The numerous features found on today’s electronic flash units are quite simply, remarkable achievements in comparison to those of yesteryear. I will address several features for the benefit of the reader, addressing in detail their functions but initially, will review the various models I have used over the years which have proven themselves dependable upon repeated occasions. In a general sense, there are several models of flash units designed to attach directly to the “hot shoe” mounted directly on the top of the camera, and others, can be situated on a separate flash bracket commonly placed to the left of your camera. It has been my experience that flash units situated in hot shoes literally attached to the top of your camera are overall, not recommended. Several flash units are heavy and large and frequent problems such as the hot shoe of the camera or the mounting system of the flash itself breaking/detaching from the camera/base of the flash, has been my first hand experience.
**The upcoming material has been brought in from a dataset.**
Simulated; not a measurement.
{"formula": "Sn(SeO3)2", "space_group": "P2_1/c", "property": "point defect", "of": {"defect": "Al on Sn's site"}, "method": {"name": "DD-RSH-CAM supercell at one k-point, with the atoms held where r²SCAN left them after a search in PBEsol, and corrected for its size", "program": "VASP 6.6.1, with our DFT code for the band gap and the permittivities, and pydefect 0.10.1 for the correction", "known_error": "Four deep acceptors' levels were 0.4 to 1.2 eV deeper than measured."}, "notes": ["Charges from +1 to −1 were calculated, in a supercell of 54 atoms whose images lie 9.6 Å apart. There, at one mean-value k-point, away from Γ, VASP relaxed nine defect structures with PBEsol, and then, with r²SCAN, the best at each charge that the defect held. A relaxation stops, often at its first step in the second functional, once it is predicted to gain under 4 meV more in the first or 8 meV in the second, and that gain is counted. One that runs out of steps may have up to 50 meV left. The size correction (after Kumagai and Oba) uses a static permittivity of 5.3 to 12.5 by axis.", "VASP then ran DD-RSH-CAM on three of the defect's structures and on the perfect cell, with the atoms held. Those are the states that were stable in r²SCAN or might become so, and the hybrid hasn't tested any other charge. The valence-band top is the perfect cell's highest level, moved by r²SCAN's step from its k-point to the true top, and the gap of 6.7 eV is DD-RSH-CAM's by our DFT code. These values leave out spin–orbit coupling, which hardly changes the ground state's gap. DD-RSH-CAM's share of exact exchange falls from 100% at short range to 30% at long range, which is the inverse of the crystal's electronic permittivity, and is half way between at 0.4 Å.", "Only the nearest neighbours are listed, so longer bonds may be left out.", "In our tests on nine oxides of Zn, Cd or main-group metals, DD-RSH-CAM's gap was always wider than the measured one, by 0.7 eV on average. So this gap may be too wide, and levels may lie nearer one edge or both than is given.", "The remaining notes are on the crystal's structure and ground state.", "The gap in r²SCAN is typically 20 to 30% too narrow, by our tests."], "caution": "Some of these results are doubtful; see the notes after them.", "structure": {"cell": {"a": 4.811, "b": 8.594, "c": 7.036, "beta": 111.43}, "sites": [["Sn", "2a", 0, 0, 0], ["Se", "4e", 0.3616, 0.1509, 0.6883], ["O", "4e", 0.0827, 0.0646, 0.7433], ["O", "4e", 0.2782, 0.1567, 0.1984], ["O", "4e", 0.3493, 0.6538, 0.5794]], "relaxed_in": "r²SCAN", "starting_structure": "a calculated one from the Materials Project"}, "values": {"host_band_gap_eV": 6.74, "stable_charges": [0, -1], "further_charges_may_be_stable": true, "transition_levels": [{"charges": "0/-1", "above_valence_band_eV": 1.64, "below_conduction_band_eV": 5.1}]}, "ground_state": {"method": "r²SCAN", "program": "our DFT code", "energy_above_hull_meV_per_atom": 0, "magnetic_order": "none"}, "notes_on_the_results": {"notes": ["As the Fermi level rises through the gap, the defect's charge goes from 0 to −1. (0/−1) lies 1.64 eV above the valence-band top and 5.10 eV below the conduction-band bottom. No positive state was found to be stable in the gap (but no starting structure put a second hole into the first one's distortion).", "Counting from the valence-band top, the study from r²SCAN's energies, in HSE06's gap of 5.0 eV, has (0/−1) at 1.20 eV. That puts (0/−1) 3.75 eV below HSE06's conduction-band bottom. That study's energy at a charge of 0 isn't plain r²SCAN's, whose self-interaction tends to spread a carrier. The trapped hole's energy is taken from its orbital, as calculated in the same structure without that carrier.", "At a charge of −1, it has 6 O at 1.89 to 1.92 Å, where Sn had 6 O at 2.05 Å. At a charge of 0, with one unpaired electron and 68% of the atoms' spin on one O, it has 6 O at 1.85 to 1.95 Å, where Sn had 6 O at 2.05 Å.", "At a charge of 0, DD-RSH-CAM leaves a force of 1.6 eV/Å, net of any in the perfect cell, on an atom, so that state might gain up to some tenths of an eV by relaxing. With self-interaction taken out, the study in r²SCAN traps a hole 1.20 eV from the valence-band top, at a charge of 0. Methods can differ by half an eV or more on such a carrier, even on one structure.", "Another form of this crystal is 3 meV per atom lower, so this one may be unstable to a distortion that this supercell can't hold."]}, "run_times": {"this_property": ["Our DFT code, r²SCAN DFPT permittivity and Born charges with their ground state (18 atoms, 40 k-points, further k-points of its own for the field's response): 23 s on 16 vCPUs (Intel Xeon).", "Our DFT code, RPA@r²SCAN dielectric matrix at one q-point with its ground state (18 atoms, 3 k-points, 1,130 empty bands, 150 eV screening cutoff): 25 s on 16 vCPUs (AMD EPYC).", "Our DFT code, DD-RSH-CAM single point (18 atoms, 24 k-points): 46 s on 16 vCPUs (AMD EPYC).", "Our DFT code, DD-RSH-CAM's screened stand-in single point with band energies (18 atoms, 24 k-points, bands at 2 k-points): 66 s on 16 vCPUs (AMD EPYC).", "Our DFT code, r²SCAN single point (18 atoms, 40 k-points): 13 s on 4 vCPUs (AMD EPYC).", "Our DFT code, HSE06 single point with band energies (18 atoms, 24 k-points, bands at 2 k-points): 61 s on 16 vCPUs (AMD EPYC).", "Our DFT code, r²SCAN single point with band energies (18 atoms, 72 k-points, bands at 4 k-points): 25 s on 4 vCPUs (AMD EPYC).", "Our DFT code, r²SCAN DFPT Γ-point phonons, permittivity and Born charges with their ground state (18 atoms, 40 k-points, further k-points of its own for the field's response): 45 s on 16 vCPUs (AMD EPYC).", "pydefect, finite-size charge corrections, 17 runs: 2 to 3 s each on 4 vCPUs, summing to 36 s.", "Its runs, timed or not, include those on the perfect crystal, and the semilocal search for the defect's structures."]}}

Regrettably, the camera owner is now faced with repair charges which at times depending upon model of camera/flash unit, can be fairly significant. The recommended area to attach electronic flash devices is NOT on top of your camera, but off to the side on a sturdy extension bracket. The obvious benefit is that the hot shoe itself is not jeopardized in any way plus the issue of “red eye” may be eliminated when the flash is placed in this position as well. Regarding problems with red eye, the simplest method of addressing this concern is as mentioned, by placing the flash unit off to the side of the lens. Red eye is caused by the intensity of your electronic flashes burst of light placed too close in proximity to your lens axis to the subject. The blood vessels in the eyes retina are being illuminated/reflected at this point creating undesirable imagery. On another note, when flash units are placed on a bracket adjacent to the camera, the connection between the flash and camera is now terminated. The solution here is to purchase a relatively inexpensive connecting cord often called a “sync cord or a PC cord” which reconnects the flash to the camera permitting a continuance of flash photography. Camera owners should locate this female, circular receptacle on either the front or side of their camera body. If the camera dose not contain this sync cord receptacle, off camera flash operation via pc connecting cord is not possible. My recommendation at this point to the reader would be to visit “Article 3” in the “Photography Articles Section” of my website titled “Purchase Required Equipment Only”. There, I have listed the many features of a camera which I believe are worth while when making a purchase.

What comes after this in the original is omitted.